HenrikGlader · ‎2025-07-26

I just realized this may not work for us in this way?

CCMRAM seems to be the best performance option.

Tried several linkages for stack (at highest address) vs ram-code with not so obvious results.

The stack (at high end CCM area) and the ram-code (at the low end CCM area).

1. Both in 0x10000000[0x4000] --- 52ck vs 67ck.

2. Both in 0x20018000[0x4000] --- 72ck vs 86ck.

3. stack in 0x1xxx code in 0x2xxx --- 72ck vs 92ck.

4. stack in 0x2xxx code in 0x1xxx --- 26ck vs 69ck. ???

There is no spread present because this is the only thing the core does.

What happens when all bells and whistles are in place?

Will the spread (for the most prominent interrupt) be more than 60ns (10sc)?

I understand the tests do not say squat about this but them gives worries...

HenrikGlader · ‎2025-07-30

I finally got some in-system test result - just above 30ns spread.

That is excellent, however the full implementation may knock that smile off later.

Soon the holiday season ends, and we may start this endeavor.

Thank you for all inputs.

HenrikGlader · ‎2025-08-02

Continues to find answers...

I think I've measured or registered something else in 4. above, last post by July the 26th.

Cannot reproduce and now gets --- 52ck vs 69ck, which removes the "???".

4. stack in 0x2xxx code in 0x1xxx --- 52ck vs 69ck.

I swapped the priority, i.e letting the lesser important task take lead.

5. stack in 0x2xxx code in 0x1xxx --- 52ck vs 72ck.

That would mean different totals depending on the sources.

It's still a hefty penalty having escalating interrupts than not.

Well, it depends on perspective, I suppose, but 14 to 20 SYSCLK is notable in my book.

BTW, somewhere in this rabbit hole I was not thinking clearly, talking of tail-chaining.

This cannot happen in above examples, only waiting interrupts can.
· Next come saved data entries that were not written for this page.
crystal  space group  case  theory  ionization potential (IP) [eV]
MgCsSbTeS3 (100)  Cm, monoclinic  from the bulk band edges  ML-HSE06  5.64
potassium bismuth copper sulfide (KBi2CuS4)  Cmc2_1, orthorhombic  (130)-oriented surface, from the bulk band edges  ML-HSE06  4.84
Co2SiO4 (001)  Fddd, orthorhombic  from the bulk band edges  ML-r²SCAN+U  6.57
Ac2MgHfSe6  P21/c  (011) surface, from the bulk band edges  ML-HSE06  5.36
Na4SiS4  P-421c  (210) surface, from the bulk band edges  ML-HSE06  5.12
Zn3Ta2O8  C2/c  (100) surface, from the bulk band edges  ML-r2SCAN  6.89
Cd2P2Se6 (0001)  R-3, rhombohedral  from the bulk band edges  ML-r²SCAN+rVV10  5.95
Fe2ScF9  P-3m1  (01-11) surface, from the bulk band edges  ML-HSE06  11.94
potassium rubidium zinc nitride (KRb2ZnN17)  Pca2_1, orthorhombic  (010)-oriented surface, from the bulk band edges  ML-r2SCAN  5.70
Mg2NH  I41/amd  (100) surface, from the bulk band edges  ML-HSE06  4.84
GaAsSeS3  P1  (100) surface, from the bulk band edges  ML-HSE06  6.80
CdCa2AsP (011)  P2_1, monoclinic  from the bulk band edges  ML-HSE06  3.58
lanthanum yttrium gallium oxide (LaYGa2O6)  Pmc2_1, orthorhombic  (010)-oriented surface, from the bulk band edges  ML-r2SCAN  6.81
V2MgAg2BaO8 (1-10)  P-3, trigonal  from the bulk band edges  ML-r2SCAN  6.53
InP4N7 (100)  Pmn2_1, orthorhombic  from the bulk band edges  ML-r2SCAN  5.84
PdSiF6 (0001)  R-3, rhombohedral  from the bulk band edges  ML-HSE06  10.56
orthorhombic MgRhGa (Pnma, No. 62); ML-r²SCAN; interband imaginary permittivity ε″ at 2 eV: 15.3
rhombohedral SrCu$_{2}$Ga (R$\bar{3}$m, No. 166); ML-r²SCAN; Debye sound velocity v$_{D}$: 2.51 km/s
tetragonal GePt$_{5}$As (P4/mmm, No. 123), neutral V$_{\mathrm{As}}$ center, As-rich limit; ML-r²SCAN; unrelaxed defect formation energy: 0.91 eV
tetragonal TiRh$_{7}$P$_{2}$As$_{2}$ (I4/mmm, No. 139); ML-r²SCAN; interband imaginary permittivity ε″ at 0.75 eV: 34.7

# Values estimated by a neural network for real and hypothetical materials

Calculations on SrEuAs$_{4}$Ru$_{4}$Se$_{16}$ (space group P1, triclinic) with ML-r2SCAN+U (remark: without LO-TO splitting) yield an ω$_{max}$(Γ) of 285 cm^-1.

Sorry for that.

HenrikGlader · ‎2025-08-06

I think the nickel has came down.

With same priority, i.e. no escalation, only one "enter/leave handler state" occurs (per source).

Escalation yields the same for the more prioritized source, but not the other one.

During escalation, the "enter/leave part" halts the other one, hence doubling it's penalty.

Am I on to something or am I trapped in this mist (as usual)?

BTW, this would minimize the spread on "The One", which I seem to recognize in system.

Note, it's not the same code running in real, so there's room for differences.